How to Run a SLURM Job#

Run a SLURM Job on Stampede3

You can run applications on TACC’s Stampede3 system by submitting a SLURM batch job script. This method gives you direct, low-level control over how your simulations execute — ideal for advanced users managing many simultaneous runs, optimizing memory or MPI settings, or coordinating multiple software packages.

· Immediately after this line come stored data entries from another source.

{"formula": "C₄Ta₃Ti", "sg": "Pm3̄m", "xc": "ML-DFT (r2SCAN)", "B_0 [GPa]": 326}
{"formula": "Au₁₀B₁₅Hf₁₂Y₁₈", "sg": "P6̄2m", "case": "Au–Y exchange defect, charge: 0", "xc": "ML-DFT (r2SCAN)", "site-exchange energy for two neighboring atoms [eV]": 2.18}
{"formula": "V4GaC3", "sg": "P63/mmc", "case": "(10-10) surface", "xc": "ML-DFT (r2SCAN)", "work function φ [eV]": 4.23}
{"formula": "a-Al₂O₃/crystalline BeZnN₂ interface, with 4.5 interfacial O atoms per nm²", "xc": "ML-DFT (r2SCAN)", "remark": "a learned potential made the glass; this method failed a lab check", "eWF [eV]": 4.69}
{"formula": "In₀.₇₅Al₀.₂₅As₀.₈₇₅Sb₀.₁₂₅/Ga₀.₉₃₇₅In₀.₀₆₂₅Sb interface, pseudomorphic on Al₀.₅₆₂₅Ga₀.₄₃₇₅Sb(001)", "xc": "ML-HSE06+SOC", "remark": "this method failed a lab check", "valence-band edge of In₀.₇₅Al₀.₂₅As₀.₈₇₅Sb₀.₁₂₅ above that of In₀.₀₆₂₅Ga₀.₉₃₇₅Sb [eV]": -0.51}
{"formula": "scandium(0001)/α-In₂Se₃ monolayer (tetrahedral indium down) contact", "xc": "ML-r²SCAN+rVV10", "unrelaxed W_sep [J/m^2]": 6.23}
{"formula": "Co₆Gd₆Mn₄O₃₇V₆", "sg": "P1̄", "xc": "ML-r²SCAN+U and HSE06", "electronic dielectric constant": 4.97}
{"formula": "Ga₄HgP₄Se", "sg": "Cm", "xc": "ML-hybrid DFT (HSE06)", "predicted E_gap [eV]": 1.85}
{"formula": "amorphous La53Hf47 oxynitride with 15% N", "xc": "ML-r²SCAN+rVV10", "remark": "a learned potential made the glass", "energy of formation ΔE_f [eV atom⁻¹]": -3.41}
{"formula": "MgTe", "sg": "P6₃/mmc", "case": "strontium substituting for tellurium", "xc": "an ML model of the study of a defect (r²SCAN+rVV10, against HSE06's band edges)", "remark": "further charges may be stable", "E_form (mid-gap Fermi level, growth conditions favoring the defect) [eV]": 2.14}
{"formula": "TiZn₃/diamond(110)", "xc": "ML-r²SCAN with HSE06 band edges", "remark": "this method failed a lab check", "n-type SBH [eV]": 4.27}
{"formula": "amorphous Ga60W13Al14Nb13 oxide", "xc": "ML-r²SCAN+rVV10", "remark": "a learned potential made the glass", "mass density ρ_m [g/cc]": 4.97}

Example: SLURM Script for Python#

Here’s a typical SLURM batch script (job.slurm) that runs OpenSeesMP on 64 cores across 2 nodes:

#!/bin/bash
#SBATCH -J MyOpenSeesJob
#SBATCH -o output.%j.out
#SBATCH -e output.%j.err
#SBATCH -p normal
#SBATCH -N 2
#SBATCH -n 64
#SBATCH -t 02:00:00

module load python/3.xx


cd $SCRATCH/myproject
ibrun python PythonMPI.py

Explanation:

  • #SBATCH lines set job metadata: name, output files, partition, nodes, core count, and time.

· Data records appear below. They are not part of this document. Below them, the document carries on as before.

1. Ge2 La2 Sc1 (space group Immm, orthorhombic): ML-r2SCAN plasma frequency ωp 2.16 eV
2. Pd2 Pt5 Sc5 (space group C2/m, monoclinic): ML-r2SCAN plasma frequency ωp 3.38 eV
3. Yb2Pt2Pb (space group P4/mbm): ML-r2SCAN plasma frequency ωp 3.27 eV
4. Ba1 Y3 (space group P-6m2, hexagonal): ML-r2SCAN plasma frequency ωp 1.73 eV
5. Ca4LaSe5 (space group I4/mmm): ML-r2SCAN+rVV10 plasma frequency ωp 2.41 eV
6. Al9 Co9 Cr3 Ru1 Sc4 (space group P2/m, monoclinic): ML-r2SCAN plasma frequency ωp 1.81 eV
7. Ag3 Al10 P2 Zr5 (space group P4/mmm, tetragonal): ML-r2SCAN plasma frequency ωp 3.61 eV
8. Ta4 Ti1 (space group I4/m, tetragonal): ML-r2SCAN, from the Fermi surface average plasma frequency ωp 5.84 eV
9. Ni2 Pt7 (space group P-31m, trigonal): ML-r2SCAN plasma frequency ωp 5.83 eV
10. Sc3OAl2 (space group P4/mmm): ML-r2SCAN plasma frequency ωp 3.22 eV
11. Ag1 Ga3 Th2 (space group Fmmm, orthorhombic): ML-r2SCAN plasma frequency ωp 2.96 eV
12. IrHfPt6 (space group Fm-3m): ML-r2SCAN plasma frequency ωp 4.99 eV
13. Cu6 Hf2 Mo1 O1 (space group Imma, orthorhombic): ML-r2SCAN, from the Fermi surface average plasma frequency ωp 3.01 eV
14. Ba2 Mg1 Pt1 (space group Amm2, orthorhombic): ML-r2SCAN plasma frequency ωp 2.69 eV
15. Ag3 Ca6 Eu2 Ga16 Ni9 (space group R-3m, rhombohedral): ML-r2SCAN plasma frequency ωp 2.82 eV
16. C2 Co1 Ge3 Ni2 V3 (space group Amm2, orthorhombic): ML-r2SCAN plasma frequency ωp 2.14 eV
17. Al5 Li1 Ni1 Pd1 (space group I4mm, tetragonal): ML-r2SCAN plasma frequency ωp 5.98 eV
18. AgIn3 (space group Pm-3m): ML-r2SCAN plasma frequency ωp 9.15 eV
19. Ba2 Cu2 Ra1 (space group P4/m, tetragonal): ML-r2SCAN plasma frequency ωp 1.95 eV
20. Al1 Ge3 Pt12 (space group P4/mmm, tetragonal): ML-r2SCAN plasma frequency ωp 2.24 eV
21. La12Cu5In (space group Immm): ML-r2SCAN plasma energy ħω_p (r2SCAN) 1.81 eV
22. Cu13 Mn3 Mo3 Nb5 (space group Im-3m, cubic): ML-r2SCAN plasma frequency ωp 2.90 eV
23. In1 O1 Sr1 Y2 (space group P4/mmm, tetragonal): ML-r2SCAN plasma frequency ωp 2.83 eV
24. ZrPtAl (space group Pnma): ML-r2SCAN plasma frequency ωp 3.49 eV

  • module load activates compilers and software.

  • cd changes to your project directory on $SCRATCH.

  • ibrun launches the parallel MPI job using TACC’s launcher.

Why Run on $SCRATCH?#

$SCRATCH is a high-speed parallel file system for compute jobs. Always:

  1. Copy inputs to $SCRATCH (cp or rsync).

  2. Run your job from there.

  3. Copy results back to $WORK or $HOME after completion.

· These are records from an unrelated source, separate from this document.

Ti$_{2}$ZnAu$_{2}$Mg$_{4}$ (P$\bar{1}$) | ML-r2SCAN | sunlight absorbed by an opaque piece 39 %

Surrogate-model predictions for known or invented materials (not first-principles results)

When a (101)-oriented surface of ScSb₂I₃ (C2/m) is calculated with ML-r2SCAN+rVV10, the surface energy σ is 0.20 J/m^2.
When a (101)-oriented surface of Sc-Ag-Al compound Sc₃AgAl₃ (Imm2) is calculated with ML-r2SCAN, the surface energy σ is 1.35 J/m^2.
When the (103) surface of Sc2Ga3Cu4O6 (I4/mmm) is calculated with ML-PBEsol, the surface energy σ is 0.99 J/m^2.
We ran ML-r2SCAN+U on the (100) surface of BaMnF4 (Cmc21) and found that its surface energy σ is 0.54 J/m^2.
We ran ML-r2SCAN on a (210)-oriented surface of CuB₃Se₅(SeH) (Pna2₁) and found that its surface energy σ is 0.20 J/m^2.
When a (112̄0)-oriented surface of hafnium titanium indium carbide Hf₃TiIn₂C₂ (P3m1) is calculated with ML-r2SCAN, the surface energy σ is 2.10 J/m^2.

Running on $SCRATCH ensures performance and prevents I/O bottlenecks. This is what DesignSafe apps do behind the scenes.

Steps#

  1. Prepare and Submit Your Job

# Log into Stampede3
ssh username@stampede.tacc.utexas.edu

# Create and populate your scratch project directory
mkdir -p $SCRATCH/myproject
cp mymodel.tcl job.slurm $SCRATCH/myproject
cd $SCRATCH/myproject

# Submit the job
sbatch job.slurm
  1. Monitor and Manage

# View your queued and running jobs
squeue -u $USER

# Cancel a job
scancel <job_id>

# View more details after completion
sacct -j <job_id>

Execution Tips#

Check Job Output

  • *.o = standard output (stdout)

  • *.e = standard error (stderr)

  • These files help debug failed jobs.

Job Types#

  • MPI jobs:

    ibrun ./my_mpi_program
    
  • Serial / Python:

    python my_script.py
    
  • OpenMP / Hybrid:

    export OMP_NUM_THREADS=4
    ./my_openmp_program
    

SLURM Tools and Commands#

Command

Description

sbatch job.slurm

Submit a job

squeue -u $USER

View all jobs submitted by your user

squeue -j JOBID

Check job details

scancel JOBID

Cancel a job

sacct -j JOBID

See accounting info after job finishes

sinfo

View available partitions and nodes

Helpful Tips#

  • Start small using the development queue:

    #SBATCH -p development
    #SBATCH -t 00:30:00
    
  • Use interactive dev sessions to debug jobs:

    idev -N 1 -n 64 -p development -t 00:30:00
    
  • Make sure your script is executable:

    chmod +x job.slurm
    
  • Check available software:

    module avail
    module spider
    
  • Using Conda? Activate your environment:

    module load python3
    source activate myenv
    

Summary#

  • Use SLURM scripts to run batch jobs on Stampede3.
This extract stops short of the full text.